Ray Myers of Jacksonville, N.C., and his father, Jim, headed offshore from Atlantic Beach, N.C., early on June 1, hoping to catch some dolphin. They were doing just that — and having a good time — when a fish hit and one of their reels began to scream. They immediately assumed it was something other than a dolphin, and when it didn’t jump, they hoped it was a big wahoo and not a billfish.

It was — and what a wahoo: 102 pounds, 74 inches long and 34 inches in girth.  

"We got an early start and ran to the Big Rock in our 23-foot Sea Hunt Ultra and began trolling," Ray Myers said. "We had out several lines on smaller outfits, and I put out one larger outfit with a black and red Hoo-Da-Bomb (with) a cigar minnow rigged into it. We had caught a couple of fish when we had a hit that missed on one of the other lines. Almost immediately, something hit the big rod and had the Okuma Solterra 50 Wide screaming.

"It took an easy 300 yards, maybe 400 yards, on the first run," Ray Myers said. "I had the rod and it was fighting hard. It took about 25 minutes before we saw it down in the water for the first time, and then another five or so minutes to get it to where my dad could gaff it. It was big and strong and fought all the way to the boat."

The fight wasn't without incident, either. The wahoo got its line wrapped around the line that had been hit without a hookup. Ray Myers said his father reacted quickly, got out a knife and cut the other line off.

Finally, Ray Myers got the wahoo to the boat, and his father sunk the gaff home in the fish’s shoulder. 

"We thought it was a big fish when we saw it in the water, but it got even bigger once it was in the boat," Ray Myers said. "We just couldn't believe how big it was. It was huge.” 

Ray Myers said catching the big wahoo made them cut their fishing trip short.

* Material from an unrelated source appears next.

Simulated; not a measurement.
{"formula": "InUBr6", "space_group": "C2/m", "property": "altermagnetism and spin splitting", "method": {"name": "r²SCAN+rVV10", "program": "dft", "known_error": "Its classing of a given order agreed with a second analysis for all 137 antiferromagnets in our tests, so it is as sure as the calculated order and structure."}, "notes": ["These values belong to the calculated collinear order, which may well not be the real one, and another order would have others.", "The values leave out spin–orbit coupling.", "The remaining notes are on the crystal's structure and ground state.", "A partly filled 5f shell has several states in r²SCAN, and a calculation can end in one that is up to 0.1 eV per atom above the lowest, with another gap and another ranking of the magnetic orders.", "The moments on uranium are the spins alone, without the orbital moment, which opposes the spin and is usually as large or larger. The real moments on uranium, and their order, may be quite different, or they may vanish.", "r²SCAN puts the filled 5f levels of uranium too high and the empty ones too low, so the real gap may be much wider than r²SCAN's, as it was by 1.5 to 2 eV in our tests of three dioxides.", "r²SCAN+rVV10 can choose the wrong magnetic order, or give one to a crystal that really has none."], "values": {"is_altermagnet": false, "largest_spin_moment_within_a_sphere_μB": 1.29}, "structure": {"cell": {"a": 7.507, "b": 11.244, "c": 7.027, "beta": 104.61}, "sites": [["In", "2a", 0, 0, 0], ["U", "2d", 0, 0.5, 0.5], ["Br", "4i", 0.2347, 0, 0.6945], ["Br", "8j", 0.1885, 0.3332, 0.747]], "relaxed_in": "r²SCAN+rVV10", "starting_structure": "a calculated one from the Alexandria database"}, "ground_state": {"method": "r²SCAN+rVV10", "program": "dft", "energy_above_hull_meV_per_atom": 131, "magnetic_order": "antiferromagnetic"}, "notes_on_the_results": {"notes": ["In the calculated order, spins are opposed in half of the U–U pairs at 6.76 Å and in none at 7.03 Å. The real crystal's pattern can be another.", "It isn't an altermagnet, since a translation takes one spin's atoms to the other's, which makes the two spins' bands the same at every k-point. None of the orders that were searched is one."]}}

"We didn't have anywhere to store it fully iced, so we fished just a little longer and then made the decision to come in and not take a chance on letting such a nice fish spoil," he said. 

The two anglers took the wahoo to Chasin’ Tails Outdoors on the Atlantic Beach causeway, where it was officially weighed and measured.

"This is the largest wahoo we have ever weighed," said Matt Lamb at Chasin’ Tails. "They didn't have a fish box or cooler long enough to store it straight, and it had bent and gotten stiff, which allowed us to weigh it. If it had been straight we couldn't have gotten it all the way off the ground. Even with it still bent, its nose was barely off the deck."